Reduce: how and when
Heiker
Posted on April 21, 2020
Puedes leer la versión en español aquí.
Let's talk about the elephant in the Array
prototype, the not so loved reduce method but we're not going to discuss whether if it's good or not, let's not do that. We'll talk about how it works internally, then we'll try to figure out under what situation it can be an effective solution.

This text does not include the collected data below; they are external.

First-principles data

Compound & Symmetry & System & observed & Method & Remark & Result \\
\hline
zinc-blende ScN & F-43m & - & ScN (Fm-3m): volume = 10.94 Å³/atom (diffraction) & HSE06 & - & cell volume per atom 14.5 Å^3/atom \\
NaYPO4F & C2/m & Hf_Y center, 1 in every 4 substituted & - & r²SCAN & - & unit-cell parameter a 8.887 Å; b 6.911 Å; lattice constant c 6.423 Å; mean distance between the dopant and its 8 nearest neighbours 2.275 Å; volumetric strain based on volume per atom -1.483 % \\
pyrite-type lead(IV) oxide & - & Sc_Pb center, 1 in every 8 substituted & - & PBEsol & - & ΔE_sub -5.03 eV \\
GaAlAsSb & P-4m2 & As_Ga^0 center, 32-atom supercell, elemental reference states & - & HSE06 & doubtful: it includes the strain energy of another functional's geometry & formation enthalpy 1.99 eV \\
Sr2Ag4GaSn3 & C222 & Ba_Sr center, 1 in every 6 substituted & - & r2SCAN+SOC & doubtful: it includes the strain energy of another functional's geometry & ΔE_sub -0.16 eV \\
Zn5SSe3Te & R3m & - & - & HSE06 & - & calculated minimum vertical band gap 1.283 eV \\
HfZr2Ti3Sn3 & Amm2 & - & - & BLYP & doubtful: it includes the strain energy of another functional's geometry & energy of mixing ΔE_mix (reference states: ZrTiSn and HfTiSn, both in space group P-62m) 0.212 meV/atom \\
GaAlSSe2 (010) surface & Cc & thickness t = 17.2 Å & - & HSE06 & - & calculated minimum vertical band gap 3.037 eV \\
r²SCAN gives KLaTiReO6 in C2/m an energy of formation of -2.79 eV per atom. r²SCAN predicts that ScAlSi in I4_1md has an energy of formation of -0.45 eV per atom. r²SCAN predicts that YPt4Al4 in P4/nmm has an energy of formation of -1.14 eV per atom. r²SCAN predicts that Ca(OH)Cl·5H2O in C2 has an energy of formation of -1.29 eV per atom.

Simulation summary

Cu3Au-type NiPt3 | SevenNet-0 (machine-learned potential) | volume 14.6 Å³/atom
We ran SevenNet-0 (machine-learned potential) on a neutral Ti vacancy (5-fold site) in Ba1 O6 Ti4 (#123) (33-atom supercell, elemental reference states) and found that its defect formation enthalpy ΔH<sub>f</sub> is 3.06 eV.
We ran optB88-vdW on Cl substituting for S (site 1 of 2) in arsenic(II) sulfide (#19) (1-in-16 replacement) (remark: doubtful: it includes the strain energy of another functional's geometry) and found that its substitution energy E<sub>sub</sub> is -0.18 eV.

{"compound": "NbHfONS2", "space_group": "P2_1", "method": "G₀W₀@r2SCAN (with r2SCAN's spin-orbit coupling added)", "computed direct QP gap (G₀W₀+SOC) [eV]": 2.59, "computed energy difference between the lowest direct and fundamental quasiparticle gaps (G₀W₀ including spin–orbit coupling) [eV]": 0.18}
{"compound": "Mo2SiSe2S4", "space_group": "Pc", "method": "G₀W₀@r2SCAN (with r2SCAN's spin-orbit coupling added)", "computed direct QP gap (G₀W₀+SOC) [eV]": 2.00, "computed energy difference between the lowest direct and fundamental quasiparticle gaps (G₀W₀ including spin–orbit coupling) [eV]": 0.00}
{"compound": "W2LiO4Br5", "space_group": "P-1", "method": "G₀W₀@r2SCAN (with r2SCAN's spin-orbit coupling added)", "computed direct QP gap (G₀W₀+SOC) [eV]": 2.19, "computed energy difference between the lowest direct and fundamental quasiparticle gaps (G₀W₀ including spin–orbit coupling) [eV]": 0.00}
{"compound": "BeSiP2", "space_group": "Pmc21", "method": "G₀W₀@r2SCAN", "computed direct QP gap (G₀W₀+SOC) [eV]": 2.15, "computed energy difference between the lowest direct and fundamental quasiparticle gaps (G₀W₀ including spin–orbit coupling) [eV]": 0.35}
{"compound": "cesium germanide CsGe", "space_group": "C2/c", "method": "G₀W₀@r2SCAN (with r2SCAN's spin-orbit coupling added)", "computed direct QP gap (G₀W₀+SOC) [eV]": 2.38, "computed energy difference between the lowest direct and fundamental quasiparticle gaps (G₀W₀ including spin–orbit coupling) [eV]": 0.02}
{"compound": "zinc silicon arsenide", "space_group": "P-42c", "method": "G₀W₀@r2SCAN (with r2SCAN's spin-orbit coupling added)", "computed direct QP gap (G₀W₀+SOC) [eV]": 1.42, "computed energy difference between the lowest direct and fundamental quasiparticle gaps (G₀W₀ including spin–orbit coupling) [eV]": 0.38}
{"compound": "Ga3Ca2Si3O12F", "space_group": "P2_1/m", "method": "G₀W₀@r2SCAN (with r2SCAN's spin-orbit coupling added)", "computed direct QP gap (G₀W₀+SOC) [eV]": 6.96, "computed energy difference between the lowest direct and fundamental quasiparticle gaps (G₀W₀ including spin–orbit coupling) [eV]": 0.03}
{"compound": "ordered In2Te3.5Se1.5", "space_group": "P2/m", "method": "G₀W₀@r2SCAN (with r2SCAN's spin-orbit coupling added)", "computed direct QP gap (G₀W₀+SOC) [eV]": 1.41, "computed energy difference between the lowest direct and fundamental quasiparticle gaps (G₀W₀ including spin–orbit coupling) [eV]": 0.21}
{"compound": "magnesium metagermanate", "space_group": "R3c", "method": "G₀W₀@r2SCAN (with r2SCAN's spin-orbit coupling added)", "computed direct QP gap (G₀W₀+SOC) [eV]": 5.67, "computed energy difference between the lowest direct and fundamental quasiparticle gaps (G₀W₀ including spin–orbit coupling) [eV]": 0.08}
{"compound": "Sr3PbSeS3", "space_group": "P4/nmm", "method": "G₀W₀@r2SCAN (with r2SCAN's spin-orbit coupling added)", "computed direct QP gap (G₀W₀+SOC) [eV]": 1.28, "computed energy difference between the lowest direct and fundamental quasiparticle gaps (G₀W₀ including spin–orbit coupling) [eV]": 0.00}
{"compound": "tin tantalum oxide Sn3Ta4O13", "space_group": "R3m", "method": "G₀W₀@r2SCAN (with r2SCAN's spin-orbit coupling added)", "computed direct QP gap (G₀W₀+SOC) [eV]": 4.06, "computed energy difference between the lowest direct and fundamental quasiparticle gaps (G₀W₀ including spin–orbit coupling) [eV]": 0.04}
{"compound": "KLaCd2Te2S2", "space_group": "P-3m1", "method": "G₀W₀@r2SCAN (with r2SCAN's spin-orbit coupling added)", "computed direct QP gap (G₀W₀+SOC) [eV]": 2.60, "computed energy difference between the lowest direct and fundamental quasiparticle gaps (G₀W₀ including spin–orbit coupling) [eV]": 0.00}
{"compound": "Sn4Si2TeSe2S5", "space_group": "P1", "method": "G₀W₀@r2SCAN (with r2SCAN's spin-orbit coupling added)", "computed direct QP gap (G₀W₀+SOC) [eV]": 2.27, "computed energy difference between the lowest direct and fundamental quasiparticle gaps (G₀W₀ including spin–orbit coupling) [eV]": 0.00}
{"compound": "Zn3BeSe4", "space_group": "P-43m", "method": "G₀W₀@r2SCAN (with r2SCAN's spin-orbit coupling added)", "computed direct QP gap (G₀W₀+SOC) [eV]": 3.27, "computed energy difference between the lowest direct and fundamental quasiparticle gaps (G₀W₀ including spin–orbit coupling) [eV]": 0.00}
{"compound": "KHgSbTe3", "space_group": "P21/c", "method": "G₀W₀@r2SCAN (with r2SCAN's spin-orbit coupling added)", "computed direct QP gap (G₀W₀+SOC) [eV]": 1.87, "computed energy difference between the lowest direct and fundamental quasiparticle gaps (G₀W₀ including spin–orbit coupling) [eV]": 0.09}
{"compound": "In6Te11Se4", "space_group": "Cm", "method": "G₀W₀@r2SCAN (with r2SCAN's spin-orbit coupling added)", "computed direct QP gap (G₀W₀+SOC) [eV]": 1.79, "computed energy difference between the lowest direct and fundamental quasiparticle gaps (G₀W₀ including spin–orbit coupling) [eV]": 0.10}
{"compound": "NaGa3(SeO4)2F6", "space_group": "R-3m", "method": "G₀W₀@r2SCAN (with r2SCAN's spin-orbit coupling added)", "computed direct QP gap (G₀W₀+SOC) [eV]": 7.35, "computed energy difference between the lowest direct and fundamental quasiparticle gaps (G₀W₀ including spin–orbit coupling) [eV]": 0.00}
{"compound": "SrSiTeO6", "space_group": "P312", "method": "G₀W₀@r2SCAN (with r2SCAN's spin-orbit coupling added)", "computed direct QP gap (G₀W₀+SOC) [eV]": 6.88, "computed energy difference between the lowest direct and fundamental quasiparticle gaps (G₀W₀ including spin–orbit coupling) [eV]": 0.20}
{"compound": "GeNb9O9Cl20F", "space_group": "Cm", "method": "G₀W₀@r2SCAN (with r2SCAN's spin-orbit coupling added)", "computed direct QP gap (G₀W₀+SOC) [eV]": 2.28, "computed energy difference between the lowest direct and fundamental quasiparticle gaps (G₀W₀ including spin–orbit coupling) [eV]": 0.04}
{"compound": "hafnium pyroarsenate", "space_group": "P6_3/m", "method": "G₀W₀@r2SCAN (with r2SCAN's spin-orbit coupling added)", "computed direct QP gap (G₀W₀+SOC) [eV]": 7.59, "computed energy difference between the lowest direct and fundamental quasiparticle gaps (G₀W₀ including spin–orbit coupling) [eV]": 0.00}
{"compound": "ordered Ge0.75Si0.25O2", "space_group": "Immm", "method": "G₀W₀@r2SCAN (with r2SCAN's spin-orbit coupling added)", "computed direct QP gap (G₀W₀+SOC) [eV]": 5.31, "computed energy difference between the lowest direct and fundamental quasiparticle gaps (G₀W₀ including spin–orbit coupling) [eV]": 0.00}
{"compound": "MgSr2TeO6", "space_group": "R-3m", "method": "G₀W₀@r2SCAN (with r2SCAN's spin-orbit coupling added)", "computed direct QP gap (G₀W₀+SOC) [eV]": 6.05, "computed energy difference between the lowest direct and fundamental quasiparticle gaps (G₀W₀ including spin–orbit coupling) [eV]": 0.00}
{"compound": "γ-Be2BO3F", "method": "G₀W₀@r2SCAN", "computed direct QP gap (G₀W₀+SOC) [eV]": 10.13, "computed energy difference between the lowest direct and fundamental quasiparticle gaps (G₀W₀ including spin–orbit coupling) [eV]": 0.03}
{"compound": "calcium niobium oxynitride", "space_group": "Pmc2_1", "method": "G₀W₀@r2SCAN (with r2SCAN's spin-orbit coupling added)", "computed direct QP gap (G₀W₀+SOC) [eV]": 2.97, "computed energy difference between the lowest direct and fundamental quasiparticle gaps (G₀W₀ including spin–orbit coupling) [eV]": 0.00}
{"compound": "V2O5", "space_group": "P4/n", "method": "G₀W₀@r2SCAN", "computed direct QP gap (G₀W₀+SOC) [eV]": 2.63, "computed energy difference between the lowest direct and fundamental quasiparticle gaps (G₀W₀ including spin–orbit coupling) [eV]": 0.00}
{"compound": "tin diselenide", "space_group": "P4_2/nmc", "method": "G₀W₀@r2SCAN (with r2SCAN's spin-orbit coupling added)", "computed direct QP gap (G₀W₀+SOC) [eV]": 1.32, "computed energy difference between the lowest direct and fundamental quasiparticle gaps (G₀W₀ including spin–orbit coupling) [eV]": 0.00}
{"compound": "hafnium tin sulfide HfSnS3", "space_group": "P2_1/c", "method": "G₀W₀@r2SCAN (with r2SCAN's spin-orbit coupling added)", "computed direct QP gap (G₀W₀+SOC) [eV]": 2.09, "computed energy difference between the lowest direct and fundamental quasiparticle gaps (G₀W₀ including spin–orbit coupling) [eV]": 0.00}
{"compound": "α-lithium aluminate", "method": "G₀W₀@r2SCAN", "computed direct QP gap (G₀W₀+SOC) [eV]": 10.30, "computed energy difference between the lowest direct and fundamental quasiparticle gaps (G₀W₀ including spin–orbit coupling) [eV]": 0.12}
{"compound": "B2P2O7F2", "space_group": "P-1", "method": "G₀W₀@r2SCAN", "computed direct QP gap (G₀W₀+SOC) [eV]": 11.39, "computed energy difference between the lowest direct and fundamental quasiparticle gaps (G₀W₀ including spin–orbit coupling) [eV]": 0.00}
{"compound": "cubic hafnium oxide", "space_group": "Fm-3m", "method": "G₀W₀@r2SCAN (with r2SCAN's spin-orbit coupling added)", "computed direct QP gap (G₀W₀+SOC) [eV]": 5.82, "computed energy difference between the lowest direct and fundamental quasiparticle gaps (G₀W₀ including spin–orbit coupling) [eV]": 0.00}
{"compound": "BAsO3", "space_group": "Cc", "method": "G₀W₀@r2SCAN (with r2SCAN's spin-orbit coupling added)", "computed direct QP gap (G₀W₀+SOC) [eV]": 7.91, "computed energy difference between the lowest direct and fundamental quasiparticle gaps (G₀W₀ including spin–orbit coupling) [eV]": 0.44}
{"compound": "Si4BC4P", "space_group": "R3m", "method": "G₀W₀@r2SCAN", "computed direct QP gap (G₀W₀+SOC) [eV]": 3.50, "computed energy difference between the lowest direct and fundamental quasiparticle gaps (G₀W₀ including spin–orbit coupling) [eV]": 1.60}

ωB97M-V/SMD//B3LYP-D4 with no outer waters predicts that the aqueous conversion of [In(C8H5O4)(OH)(H2O)4]⁺ (octahedral, singlet, ligand bound by 1 carboxyl O, protonated at carboxyl O) to [In(C8H5O4)(OH)(H2O)3]⁺ (octahedral, singlet, ligand bound by 2 carboxyl O, protonated at carboxyl O) (balanced by liquid water; ligand, in any protonation state: phthalate) (remark: not checked against measurements) has a standard Gibbs free energy change at 25 °C of -2.6 kJ/mol.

DFT results

| formula | space group | system | functional | electron effective mass [m_e] |
|---|---|---|---|---|
| cubic Sc₃InN₄ | No. 215 | +1% biaxial strain in the (111) plane, other dimensions held | DFT-PBE | 0.31 |
| orthorhombic GeSiO₄ | No. 69 | at 16 GPa | DFT-PBEsol | 0.62 |
| tetragonal LiInTe₂ | No. 115 | - | DFT-PBE | 0.13 |
| orthorhombic ZrSi₂O₆ | No. 21 | at 3 GPa | DFT (LDA) | 0.55 |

Computed values

We ran PBEsol on Ti2Au2CuZnAl2 (P-4m2) and found that its DOS within ~0.2 eV of EF is 0.687 states/eV per atom. When TiO2 (#59) is calculated with PBEsol (remark: without LO-TO splitting), the ω_max(Γ) is 697 cm-1. In experiments on TiO2 (rutile, P42/mnm), the highest zone-centre phonon is 826 cm⁻¹ (Raman-active B2g mode). We ran r2SCAN on BeCdO2 (#31) (remark: without LO-TO splitting) and found that its ω_max(Γ) is 848 cm-1. When BSi2As (I-42d) (+0.75% biaxial strain in the (001) plane) is calculated with PBEsol, the strain energy is 1.198 meV/atom and the mean in-plane normal stress in the tension-positive convention is 1.587 GPa. We ran HSE06 on Sr2ScTaO6 (P4/mmm) (on the lattice of Ba2ScTaO6) (remark: without LO-TO splitting) and found that its ω_max(Γ) is 807 cm-1. We ran PBEsol on Cu2SnSb (#160) and found that its frequency of the lowest Γ-point optical mode (negative values denote imaginary frequencies) is 90.73 cm-1, its 300 K lattice-scattering resistivity in the basal plane is 15.90 μΩ·cm, its c-axis resistivity due to electron-phonon scattering at 300 K is 14.27 μΩ·cm, its λ is 0.755 and its electron mean free path at 300 K is 6.367 nm. We ran PET-MAD-S 1.6+D3(BJ) (machine-learned potential) on BeZnSnSiAs4 (I-4) and found that its average volume per atom is 22 A^3/atom. When Ag2TeI4 (#87) (biaxially strained by +0.8% in the (100) plane) is calculated with HSE06, the average volume per atom is 40 A^3/atom.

First-principles data

Calculations on a substitutional nitrogen impurity (N_O) in low-density (5.24 g cm⁻³) amorphous InGaZnO₄ (O site originally coordinated by Ga (1.87 Å) and two In (2.11 and 2.15 Å)) with r²SCAN (remark: a learned potential made the glass; not checked against measurements, and a related check on crystals missed; a single hole may be bound too weakly; one site in one model) yield a transition level below conduction band (+1/0) of 0.93 eV, a transition level below conduction band (0/-1) of 0.98 eV, a transition level above valence band (+1/0) of 0.48 eV and a transition level above valence band (0/-1) of 0.42 eV.

With DD-RSH-CAM, we obtain for a Br_O center in low quartz (silica) (remark: a charge may not be stable; this method missed its lab check on levels) a zero phonon line (hole capture at charge 0) of 7.55 eV, a relaxation energy (hole capture at charge 0) of 3.22 eV, a mean phonon energy (hole capture at charge 0) of 63 meV, a lower bound on the Huang Rhys factor (hole capture at charge 0) of 51.4, a classical barrier to nonradiative capture (hole capture at charge 0) of 1.46 eV and an emission peak if radiative (hole capture at charge 0) of 4.33 eV.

{"compound": "PdAl4Si", "space_group": "I41/amd", "system": "neutral Al vacancy, 48-atom cell, from the pure elements", "method": "r2SCAN", "ΔEf [eV]": 1.12}
{"compound": "CdSnSe2", "space_group": "P-1", "system": "neutral interstitial H atom (H_i), 24 atoms per supercell, pure elements as reference", "method": "PET-MAD-S 1.6+D3(BJ) (machine-learned potential)", "ΔEf [eV]": 1.25}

crystal & space group & theory & result \\
\hline
Ni$_{7}$Cu$_{3}$ & C2/m & EAM (force field) & V/N 11 A^3/atom \\
Sr2AlNbO6 & Fm-3m & r²SCAN+D3(BJ) & theoretical widest DOS gap near the Fermi level E$_{F}$ 3.494 eV; theoretical E$_{LUMO}$ − E$_{HOMO}$ 3.494 eV \\
KHfO$_{3}$ & C2/m & PBEsol & average high-frequency dielectric constant 3.796; zero-frequency electronic refractive index (directional average) 1.948 \\
Cu2HgSiSeSTe2 & Cm & PBEsol & energy relative to the composition-weighted average of Cu$_{2}$HgSiS$_{2}$Te$_{2}$ and Cu$_{2}$HgSiSe$_{2}$Te$_{2}$ in their Fmm2 forms -1.652 meV/atom \\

Q: What does DFT (PBEsol) give for a (111) surface slab of BCo₆Hf₂ (around 9 Å in thickness, indices relative to the ordered structure's axes, outermost Co exchanged for Ni)?
A: The electron work function is 4.8 eV.

Task: estimate the hybrid DFT (HSE06) result for the Ga₃RhSc₃Si₂ (101̄0) surface (space group P6̄2m, hexagonal) (17.0 Å thick layer).
Answer: electron work function 3.6 eV

Task: estimate the vdW-DF result for a two-dimensional crystal of AsP (space group C2/m, monoclinic) (5-layer slab).
Answer: electron work function 4.3 eV

Q: What does DFT (r2SCAN) give for a (0001) film of Ca2Mg4Zn (about 15 Å thick (on the ordered crystal's own axes))?
A: The electron work function is 3.8 eV.

Q: What does DFT-LDA give for the Cu₂Ti₃ (110) surface (space group I4/mmm, tetragonal) (8.7 Å thick layer)?
A: The electron work function is 4.3 eV.

Q: What does hybrid DFT (HSE06) give for the (010) surface of Mg2LaPt (space group Cmcm) (10.3 Å film)?
A: The electron work function is 2.7 eV.

Q: What does DFT (r2SCAN) give for the CaPt₃Si (100) surface (space group I4mm, tetragonal) (6.0 Å thick layer)?
A: The electron work function is 4.1 eV.

Task: estimate the hybrid DFT (HSE06) result for the AlBa₂Pt₂ (101̄0) surface (space group R3̄m, rhombohedral) (5.0 Å thick layer) (remark: doubtful: the cells may differ in a second way, such as a distortion that only some of them made, so their differences needn't come from the stated change).
Answer: electron work function 2.6 eV

Task: estimate the r2SCAN+D3(BJ)-ATM result for the IrPtSi₂Y (100) surface (space group P4/nmm, tetragonal) (6.1 Å thick layer).
Answer: electron work function 4.3 eV

Q: What does r2SCAN+D3(BJ) give for the (010) surface of Cs2PdAuO4 (space group Amm2) (5.2 Å film)?
A: The electron work function is 3.0 eV.

Q: What does hybrid DFT (HSE06) give for the (010) surface of TiW3 (space group Immm) (6.6 Å film)?
A: The electron work function is 4.9 eV.

Task: estimate the DFT (r2SCAN) result for the Ag₂InZr (110) surface (space group P4mm, tetragonal) (4.5 Å thick layer).
Answer: electron work function 4.1 eV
{"compound": "orthorhombic CuO", "space_group": "Pca2₁", "system": "using the SnO cell parameters", "method": "HSE06", "largest spin moment on one atom [μB]": 0.665, "lab value": "unstrained CuO (C2/c): ordered moment 0.68 μB (for Cu, roughly, at a low temperature)"}
{"compound": "orthorhombic CuSiO₃", "space_group": "Pmma", "system": "(001)-plane biaxial strain: -0.5%", "method": "r2SCAN+D3(BJ)", "remark": "not the ground state", "largest spin moment on one atom [μB]": 0.722, "energy relative to the unstrained cell [meV/atom]": 0.330, "mean in-plane stress, positive in tension [GPa]": -0.945}
{"compound": "hexagonal Gd₂O₂S", "space_group": "P3̄m1", "method": "PBEsol+SOC", "largest spin moment on one atom [μB]": 6.736, "largest orbital moment on one atom, in size [μB]": 0.018, "lab value": "ordered moment 6.78 μB (powder, for Gd, 1.8 K, magnetisation plateau above 12 T)"}
{"compound": "Ba2FeInO6", "space_group": "Fm-3m", "method": "PBEsol", "remark": "not the ground state; doubtful: two programs disagree under PBEsol", "largest spin moment on one atom [μB]": 2.260}
{"compound": "perovskite GdScO₃", "method": "HISS", "largest spin moment on one atom [μB]": 6.927}
{"compound": "tetragonal GdCuOSe", "space_group": "P4/nmm", "system": "uniaxial strain ∥ [100]: +0.75%", "method": "HSE06", "largest spin moment on one atom [μB]": 6.932, "energy relative to the unstrained cell [meV/atom]": 0.439, "uniaxial stress, positive in tension [GPa]": 1.105}
{"compound": "monoclinic Ba₃RhO₆", "space_group": "C2/m", "method": "r2SCAN", "remark": "not the ground state", "largest spin moment on one atom [μB]": 1.431}
{"compound": "MnZn3Te4", "space_group": "P-42m", "system": "+1.6% biaxial strain in the (110) plane", "method": "vdW-DF2", "largest spin moment on one atom [μB]": 4.132}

First-principles data

| Crystal | Space group | Theory | Result |
|---|---|---|---|
| Sr6ZnIn5 | Cmmm | r2SCAN meta-GGA | formation energy per atom -0.5 eV per atom |
| CaCoPN | P4/nmm | r2SCAN meta-GGA | D(EF) 0.24 per eV per atom |
| Ca3Au2Al3 | Pnma | r2SCAN meta-GGA | D(EF) 0.58 per eV per atom |
| TiCr2Mn3 | P4/mmm | r2SCAN meta-GGA | EFG tensor eigenvalue Vzz for Ti 2.02 ×10²¹ V/m²; η of the EFG at Ti 0.00; magnitude of e²qQ/h at the Ti site 12.1 MHz; highest-frequency Ti NQR line 2.58 MHz; EFG tensor eigenvalue Vzz for Cr -0.90 ×10²¹ V/m²; η of the EFG at Cr 0.00 |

Computed values

At the PBE0-D3(BJ) level, the gas-phase reaction PtBr4 → PtBr3 + Br (remark: a ground state's spin is unsure) shows a Pt-Br distance to the leaving ligand in the reactant of 2.367 Å, a total Wiberg-Mayer bond order to the leaving ligand of 0.71, a relaxed force constant of the bond that breaks of 225 N/m, a Bader charge on the leaving ligand in the reactant of -0.16 e and an electronic dissociation energy to unrelaxed fragments of 177 kJ/mol.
DFT results

When La2Cu3 (Cmcm) is calculated with DFT (r2SCAN), the mean Bader atomic volume of lanthanum is 25.0 Å3 and the mean Bader atomic volume of copper is 20.7 Å3.
We ran DFT (r2SCAN) on NbMnFe4 (F-43m) and found that its density of states at the Fermi energy is 0.43 per eV per atom.
When BaNb7O9 (P4/mmm) is calculated with DFT (r2SCAN), the imaginary part of the interband dielectric function at 3 eV is 11 and the imaginary part of the interband dielectric function at 5 eV is 6.2.
When Ho4Si2O7S3 (I41/amd) is calculated with DFT (r2SCAN), the mean atomic volume is 14.2 A^3/atom. In the lab, it shows a volume of 14.45 Å³/atom (diffraction).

To make sure everyone here knows how it works we're going to make our own implementation.
How it works
reduce
is a function that takes a list of values and transform it into something else. The key here is the word transformation. The "user" of our function is the one that determines what's going to happen. What does that mean? It means that apart from the array that we're going to process we need to take a callback function as a parameter. So the function signature will be this.
function reduce(arr, callback) {
// code...
}
We got ourselves some values, now what? What do we do with them? Usually the Array
methods apply the function to every element in it. Let's do that.
function reduce(arr, callback) {
for(const value of arr) {
callback(value);
}
}
It's still not what we want but we're getting there. Now for the secret ingredient, the accumulator. We will create a variable that remembers the current state of our transformation. Every time we apply the callback
function to a value we save the result in the accumulator. As a bonus before we save the new state we will pass the current state to the callback
function so our "user" doesn't have to make any effort.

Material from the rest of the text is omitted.